The deed done, we returned to Bocas Town, a massive load taken off my shoulders. It was time to say ¡hola! to some of my favourite faces: Nico, Nery, Rebeca, Dave and Tony.
A lot had changed since I went away. The Bookstore had closed down last year, it was now a bar called “The Tequila Republic”. Dave and Nico had moved the Bookstore vibe to The Pub next to the Brisas Hotel, which had also closed down.
Chicken Rosti had moved, as had Raw Fusion and a bunch of other places. It was as if the town had shifted about in my absence, like the staircases in Harry Potter.
The next day I went back to Jinja with Nico, who, in the three years that I lived in there, had never once come visit. Disgraceful, I know!
I’m glad I came back. I obviously had some demons to exorcise. And some stuff to realise: like this place is mine. My own little chunk of the jungle here in this incredible part of the world. I won an island in a gameshow. How crazy is that? I lived here for the best part of three years. Off-grid and on-line. I did that. Me.

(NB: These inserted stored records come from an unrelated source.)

According to ML-r2SCAN+rVV10, a neutral tantalum vacancy defect (Vac_Ta) in Mo4TaSe10 (space group P1, No. 1) (Ta-rich) has a defect formation energy of 5.0 eV.
According to ML-r2SCAN+rVV10, a neutral sulfur vacancy defect (Vac_S) in PdSrS2 (space group Cmcm, No. 63) (S-rich) has a defect formation energy of 2.2 eV.
At the ML-r2SCAN meta-GGA level, a neutral radium vacancy defect (Vac_Ra) in Ti5RaO11 (space group P21/c, No. 14) (Ra-rich) shows a defect formation energy of 10.2 eV.
According to ML-r2SCAN meta-GGA, a neutral Cu vacancy in Cu2Al3 (space group P321) (Cu-rich) has a defect formation energy of 0.8 eV.
According to ML-r2SCAN meta-GGA, a neutral barium vacancy defect (Vac_Ba) in Ir2YBa3O9 (space group C2/c, No. 15) (Ba-rich) has a defect formation energy of 6.9 eV.
According to ML-r2SCAN+rVV10, a neutral selenium vacancy defect (Vac_Se) in Be2Li8As2Se3 (space group R-3m, No. 166) (Se-rich) has a defect formation energy of 5.2 eV.
According to ML-r2SCAN meta-GGA, a neutral tantalum vacancy defect (Vac_Ta) in GaTaHf3Si (space group C2, No. 5) (Ta-rich) has a defect formation energy of 3.2 eV.
According to ML-r2SCAN meta-GGA, a neutral palladium vacancy defect (Vac_Pd) in Pd4BaLi8 (space group I4/mmm, No. 139) (Pd-rich) has a defect formation energy of 1.5 eV.
At the ML-r2SCAN+rVV10 level, a neutral tin vacancy defect (Vac_Sn) in ordered Sn0.9375Ge0.0625S2 (space group R-3m, No. 166) (Sn-rich) shows a defect formation energy of 3.7 eV.
According to ML-r2SCAN meta-GGA, a neutral oxygen vacancy defect (Vac_O) in Np6Li5O16 (space group R32, No. 155) (O-rich) has a defect formation energy of 4.7 eV.
At the ML-r2SCAN meta-GGA level, a neutral cobalt vacancy defect (Vac_Co) in Pd9Mg2Co (space group P4/mmm, No. 123) (Co-rich) shows a defect formation energy of 1.2 eV.
According to ML-r2SCAN meta-GGA, a neutral copper vacancy defect (Vac_Cu) in Ga4Ag4Cu (space group I4/mmm, No. 139) (Cu-rich) has a defect formation energy of 0.1 eV.
According to ML-r2SCAN+rVV10, a neutral sulfur vacancy defect (Vac_S) in AlNaSSe (space group I212121, No. 24) (S-rich) has a defect formation energy of 3.9 eV.
According to ML-r2SCAN meta-GGA, a neutral Zn vacancy in Sr4ZnO5 (space group Cmcm) (Zn-rich) has a defect formation energy of 4.8 eV.
According to ML-r2SCAN meta-GGA, a neutral selenium vacancy defect (Vac_Se) in SnZn6Si2Se12 (space group I-42m, No. 121) (Se-rich) has a defect formation energy of 1.8 eV.
According to ML-r2SCAN+rVV10, a neutral silicon vacancy defect (Vac_Si) in Sc4SiS8 (space group F-43m, No. 216) (Si-rich) has a defect formation energy of 4.3 eV.
According to ML-r2SCAN meta-GGA, a neutral tellurium vacancy defect (Vac_Te) in BiFe4Mn3Te5 (space group Pmm2, No. 25) (Te-rich) has a defect formation energy of 2.6 eV.
According to ML-r2SCAN+rVV10, a neutral tin vacancy defect (Vac_Sn) in SnAl2Se4 (space group Cccm, No. 66) (Sn-rich) has a defect formation energy of 2.1 eV.
According to ML-r2SCAN+rVV10, a neutral silicon vacancy defect (Vac_Si) in Sr4SiSe2 (space group I-42d, No. 122) (Si-rich) has a defect formation energy of 2.0 eV.
At the ML-r2SCAN meta-GGA level, a neutral nickel vacancy defect (Vac_Ni) in PtNi (space group Pm-3m, No. 221) (Ni-rich) shows a defect formation energy of 0.9 eV.
According to ML-r2SCAN meta-GGA, a neutral tellurium vacancy defect (Vac_Te) in HfY2MgTe6 (space group R3, No. 146) (Te-rich) has a defect formation energy of 3.6 eV.
At the ML-r2SCAN meta-GGA level, a neutral platinum vacancy defect (Vac_Pt) in SrLaSi12Ni4Pt4 (space group C2/c, No. 15) (Pt-rich) shows a defect formation energy of 3.1 eV.
According to ML-r2SCAN meta-GGA, a neutral gold vacancy defect (Vac_Au) in AuPt2Ba2 (space group Immm, No. 71) (Au-rich) has a defect formation energy of 1.2 eV.
At the ML-r2SCAN meta-GGA level, a neutral boron vacancy defect (Vac_B) in Ni5Sc2SiB2 (space group P4/mbm, No. 127) (B-rich) shows a defect formation energy of 1.0 eV.
According to ML-r2SCAN meta-GGA, a neutral N vacancy in Hf2V4Ga3N3 (space group C2/c) (N-rich) has a defect formation energy of 3.3 eV.
At the ML-r2SCAN meta-GGA level, a neutral O vacancy in Ti4Sn3Ge9O30 (space group C2) (O-rich) shows a defect formation energy of 2.8 eV.
According to ML-r2SCAN+rVV10, a neutral selenium vacancy defect (Vac_Se) in silver indium diselenide (space group I-42d, No. 122) (Se-rich) has a defect formation energy of 2.2 eV.
At the ML-r2SCAN meta-GGA level, a neutral oxygen vacancy defect (Vac_O) in STO (space group R-3, No. 148) (O-rich) shows a defect formation energy of 6.1 eV.
According to ML-r2SCAN meta-GGA, a neutral Se vacancy in Ca2Hf3Se8 (space group C2/m) (Se-rich) has a defect formation energy of 4.0 eV.
According to ML-r2SCAN+rVV10, a neutral Se vacancy in HfCu2Sn2Se4 (space group C2/m) (Se-rich) has a defect formation energy of 2.5 eV.
According to ML-r2SCAN meta-GGA, a neutral cobalt vacancy defect (Vac_Co) in Ga3Co3O8 (space group R-3m, No. 166) (Co-rich) has a defect formation energy of 3.4 eV.
At the ML-r2SCAN+U level, a neutral oxygen vacancy defect (Vac_O) in MoLa3O7 (space group Pmn21, No. 31) (O-rich) shows a defect formation energy of 4.2 eV.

Of course I didn’t do it alone, but when I start doubting myself, when imposer syndrome takes hold, I need to remind myself that I did this, I made it work and by God I had fun doing it. If nothing else, this blog is a testament to what I achieved here. And although the daily routine, the maintenance, the frustrations (both major and minor) have been toned down for the sake of revelling in the revelling, the fact that I got this far is testament to both my own abilities and the inherent magic of Jinja Island itself.

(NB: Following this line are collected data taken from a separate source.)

Neural-network predictions for real and hypothetical materials

According to ML-r2SCAN, TcPb on amorphous Al2O3 (remark: a learned potential made the glass; this method failed a lab check) has a gate electrode EWF of 4.14 eV.
According to ML-r2SCAN+rVV10, a-(ZnO)0.734(Y2O3)0.266 (remark: a learned potential made the glass) has a Young's modulus of elasticity of 97 GPa.
At the ML model of a learned potential level, a-Ga27Ge14Se9S50 (at.%) shows a ρ_mass of 3.46 g/cm³.
At the ML-r2SCAN level, the (111) surface of Sm4HfZrS10 [Pnma] shows a surface energy per unit area of 0.78 J m-2.
At the ML-r2SCAN level, C6Nb2Sb [P2, #3] shows an estimated band gap of 0.00 eV.
According to ML-r2SCAN+U, Co3F4O2 [P-1, #2] has a hole eff. mass of 10.3 m_0.
According to ML-HSE06, a-Ge7Si15Sb22Te56 (at.%) (remark: a learned potential made the glass) has an estimated E_gap (excl. tail states) of 1.46 eV.
At the ML-r2SCAN+rVV10 with HSE06 band edges level, a Rb2Se(110) (Fm-3m)/Sr2In2O5(100) (Ima2) stack shows a barrier height for holes going from Rb2Se to Sr2In2O5 of -0.09 eV.
At the ML-r2SCAN+rVV10 with HSE06 band edges level, VB(010) (Cmcm) on Si2CN4(100) (Aea2) (remark: this method failed a lab check) shows an n-type barrier height of 2.81 eV.
At the ML-r2SCAN+rVV10 level, a HgCdTe2(100) (P-4m2) [zincblende (110)]/Cu2ZnSiS4(010) (Pmn21) stack (remark: this method failed a lab check) shows an interfacial work of separation of 0.26 J m-2.
According to ML-r2SCAN, a-Si0.93La0.07O1.333N0.421 (remark: a learned potential made the glass) has a total dielectric constant (electronic + ionic) of 6.16.
According to ML-RPBE, the (1 0 1) PtSi2 surface [Pnnm, #58] has a DFT-RPBE adsorption energy E_ads of S of -0.59 eV.
At the ML-r2SCAN level, a-Si72N28 (at.%, mass density 2.604 g cm⁻³) (remark: a learned potential made the glass) shows a total dielectric constant (electronic + ionic) of 15.1.
At the ML-r2SCAN level, amorphous Fe71P29 (remark: a learned potential made the glass) shows a per-atom formation energy of -0.18 eV atom⁻¹.
At the ML-r2SCAN+rVV10 level, Cmcm HfSi2(021) on P42/mnm TaO2(110) (remark: this method failed a lab check) shows an interfacial work of separation of 1.46 J m-2.
According to ML-r2SCAN, a crystalline TaTiN2/a-HfSiO4 stack, with 7 O/nm² at the interface (remark: a learned potential made the glass; this method failed a lab check) has a gate electrode EWF of 5.63 eV.
At the ML-HSE06 + SOC level, GaAs0.8125P0.1875/Cd0.625Mg0.375S on GaAs(110) (remark: this method failed a lab check) shows a barrier height for electrons going from GaAs0.8125P0.1875 to Cd0.625Mg0.375S of -0.28 eV.
At the ML-r2SCAN+rVV10 level, N4SnTi2 [P21/c, #14] shows an E_form of -1.06 eV atom⁻¹.
According to ML-r2SCAN+D3, a-As9Sb24Te67 (at.%) (remark: a learned potential made the glass) has an estimated E_gap (excl. tail states) of 0.89 eV.
According to ML-r2SCAN, Ca2IrO6Sn [P21/c, #14] has a hole eff. mass of 4.1 m_0.
According to ML-r2SCAN, amorphous In55Al18Zn17As10 oxide (remark: a learned potential made the glass) has a total dielectric constant (electronic + ionic) of 13.7.
At the ML-r2SCAN level, the BeTe(110)–TiAl interface shows a γ_int of 0.67 J m-2.
According to ML-r2SCAN, the (1 0 3) MgN6Sc2Ta2 surface [I4/mmm, #139] (from the bulk band edges) has a valence band maximum below the vacuum level of 4.06 eV.
At the ML-r2SCAN+rVV10 with HSE06 band edges level, V(100) (Im-3m) on MgCN2(01-12) (R-3m) (remark: this method failed a lab check) shows an n-type barrier height of 1.51 eV.
According to an ML model of the study of adsorption in HSE06+D4 (starting from r2SCAN's structures), the (0 0 1) CaNi5Zn7 surface [Imm2, #44] has an E_ads of COOH (HSE06+D4) of -1.94 eV.
At the ML-r2SCAN+U and HSE06 level, MgO5VZn2 [Cm, #8] shows an electronic dielectric constant of 4.13.
According to ML-r2SCAN+rVV10, Fm-3m Rb2TeCl6(110) on R-3m Bi2GeTe4(0001) (remark: this method failed a lab check) has an interfacial work of separation of 0.19 J m-2.
According to ML-r2SCAN+rVV10, amorphous Sn66Ti34 oxide (remark: a learned potential made the glass) has a mass density ρ_m of 5.77 g/cm³.
At the ML model of a dielectric-dependent hybrid + SOC level, the SrxPb1−xHfO3 (x = 0.5)/BaSnxTi1−xO3 (x = 0.25) heterojunction grown on KTa0.75Nb0.25O3(001) (remark: this method failed a lab check) shows a barrier height for electrons going from Sr0.5Pb0.5HfO3 to BaSn0.25Ti0.75O3 of -1.15 eV.
At the ML-r2SCAN+rVV10 with HSE06 band edges level, a GaN(11-20) (P63mc)/FeSe2(010) (Pnnm) stack shows a barrier height for holes going from GaN to FeSe2 of -1.07 eV.
At the ML model of a learned potential level, a-(SiO2)0.517(SrO)0.36(Ta2O5)0.124 shows a ρ_mass of 4.37 g/cm³.
According to ML-r2SCAN, a-Cu39Ta22N39 (at.%) (remark: a learned potential made the glass; the modulus is about 15% above a fully relaxed glass's) has a Young's modulus of elasticity of 106 GPa.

orthorhombic Mg2InPN4 [Pmn21, no. 31], 300 K
functional: ML-r2SCAN meta-GGA
isotopically pure lattice thermal conductivity: 32.0 W/(m K)

trigonal In3AsP2 [P3, no. 143], 300 K
functional: ML-r2SCAN meta-GGA
isotopically pure lattice thermal conductivity: 30.8 W/(m K)

tetragonal potassium platinum hydride K3PtH5 [P4/mbm, no. 127], temperature: 300
functional: ML-r2SCAN meta-GGA
mean lattice thermal conductivity with one isotope of each element at 300 K by the Boltzmann equation in r2SCAN: 1.08 W/(m K)

Rb3Cu3P2 [R-3m], at 300 K
functional: ML-r²SCAN+rVV10
isotopically pure lattice thermal conductivity: 0.83 W/(m K)

rhombohedral cesium mercury antimonide Cs4HgSb2 [R-3m, no. 166], 300 K
functional: ML-r2SCAN meta-GGA
isotopically pure lattice thermal conductivity: 0.47 W/(m K)

cubic calcium yttrium sulfide CaY2S4 [Fd-3m, no. 227]
functional: ML-r²SCAN+rVV10
mean lattice thermal conductivity with one isotope of each element at 300 K by the Boltzmann equation in r2SCAN: 6.4 W/(m K)

MnHfSnO6 [P1], at 300 K
functional: ML-r²SCAN+U
isotopically pure lattice thermal conductivity: 11.9 W/(m K)

NaSbO3 [F-43m], temperature: 300
functional: ML-r2SCAN meta-GGA
mean lattice thermal conductivity with one isotope of each element at 300 K by the Boltzmann equation in r2SCAN: 5.7 W/(m K)

triclinic Ba10Ni5Se3S2O30 [P-1, no. 2], 300 K
functional: ML-r²SCAN+U
isotopically pure lattice thermal conductivity: 1.01 W/(m K)

triclinic ordered Mg0.875Cd0.125SnO3 [P-1, no. 2]
functional: ML-r²SCAN+rVV10
mean lattice thermal conductivity with one isotope of each element at 300 K by the Boltzmann equation in r2SCAN: 7.1 W/(m K)

tetragonal CaAlBS4 [I-4, no. 82]
functional: ML-r²SCAN+rVV10
mean lattice thermal conductivity with one isotope of each element at 300 K by the Boltzmann equation in r2SCAN: 1.73 W/(m K)

NdYBr3 [C2/m], at 300 K
functional: ML-r²SCAN+rVV10
isotopically pure lattice thermal conductivity: 2.71 W/(m K)

α-Bi(SeO3)Cl, 300 K
functional: ML-r2SCAN meta-GGA
isotopically pure lattice thermal conductivity: 0.94 W/(m K)

monoclinic FeBSe3 [Cc, no. 9]
functional: ML-r²SCAN+rVV10
mean lattice thermal conductivity with one isotope of each element at 300 K by the Boltzmann equation in r2SCAN: 7.5 W/(m K)

orthorhombic strontium manganese oxide SrMn2O4 [Pbcm, no. 57], temperature: 300
functional: ML-r2SCAN meta-GGA
mean lattice thermal conductivity with one isotope of each element at 300 K by the Boltzmann equation in r2SCAN: 6.8 W/(m K)

Al5Sb3Te3 [P2221], at 300 K
functional: ML-r²SCAN+rVV10
isotopically pure lattice thermal conductivity: 8.5 W/(m K)

orthorhombic RbBeAsO4 [Pna21, no. 33], 300 K
functional: ML-r2SCAN meta-GGA
isotopically pure lattice thermal conductivity: 1.62 W/(m K)

orthorhombic B2Si7C5N4F2 [Cmc21, no. 36], temperature: 300
functional: ML-r2SCAN meta-GGA
mean lattice thermal conductivity with one isotope of each element at 300 K by the Boltzmann equation in r2SCAN: 92 W/(m K)

cubic Au3Sn2Si3P6 [I-43m, no. 217], 300 K
functional: ML-r2SCAN meta-GGA
isotopically pure lattice thermal conductivity: 0.69 W/(m K)

tetragonal gallium trifluoride (GaF3) [P4/nmm, no. 129]
functional: ML-r2SCAN meta-GGA
mean lattice thermal conductivity with one isotope of each element at 300 K by the Boltzmann equation in r2SCAN: 3.3 W/(m K)

monoclinic gallium chromium oxide Ga2CrO6 [C2/c, no. 15], 300 K
functional: ML-r2SCAN meta-GGA
isotopically pure lattice thermal conductivity: 1.54 W/(m K)

tetragonal zinc gallium telluride (ZnGa2Te4) [I-4, no. 82], temperature: 300
functional: ML-r2SCAN meta-GGA
mean lattice thermal conductivity with one isotope of each element at 300 K by the Boltzmann equation in r2SCAN: 5.7 W/(m K)

monoclinic strontium orthogermanate (Sr2GeO4) [P21, no. 4], temperature: 300
functional: ML-r2SCAN meta-GGA
mean lattice thermal conductivity with one isotope of each element at 300 K by the Boltzmann equation in r2SCAN: 1.31 W/(m K)

La5Mg5Mn4O19 [P-1], at 300 K
functional: ML-r²SCAN+U
isotopically pure lattice thermal conductivity: 3.7 W/(m K)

The next day I filled up a boat with friends, Till, William, Rebeca… and returned to the island for one last good, old-fashioned boozy afternoon on the boat dock, just like old times.
And then, all too soon, it was time to say goodbye again. My week in Bocas was up.
That night I said my goodbyes to Dave, Rebeca, William and Till.
The next morning I thanked Dyllan for all his incredible support over the last few months and took the bus back to Panama City, where wouldn’t you know it? I ran into an old friend, Jacky, the lawyer from the British Embassy.
Jacky would be leaving Panama soon: she had a new embassy posting in deepest, darkest Peru, like a reverse Paddington. Before I jetted off back to Blighty, we went for one last promenade along the promenade.
See you soon, Panamá. This story is far from over.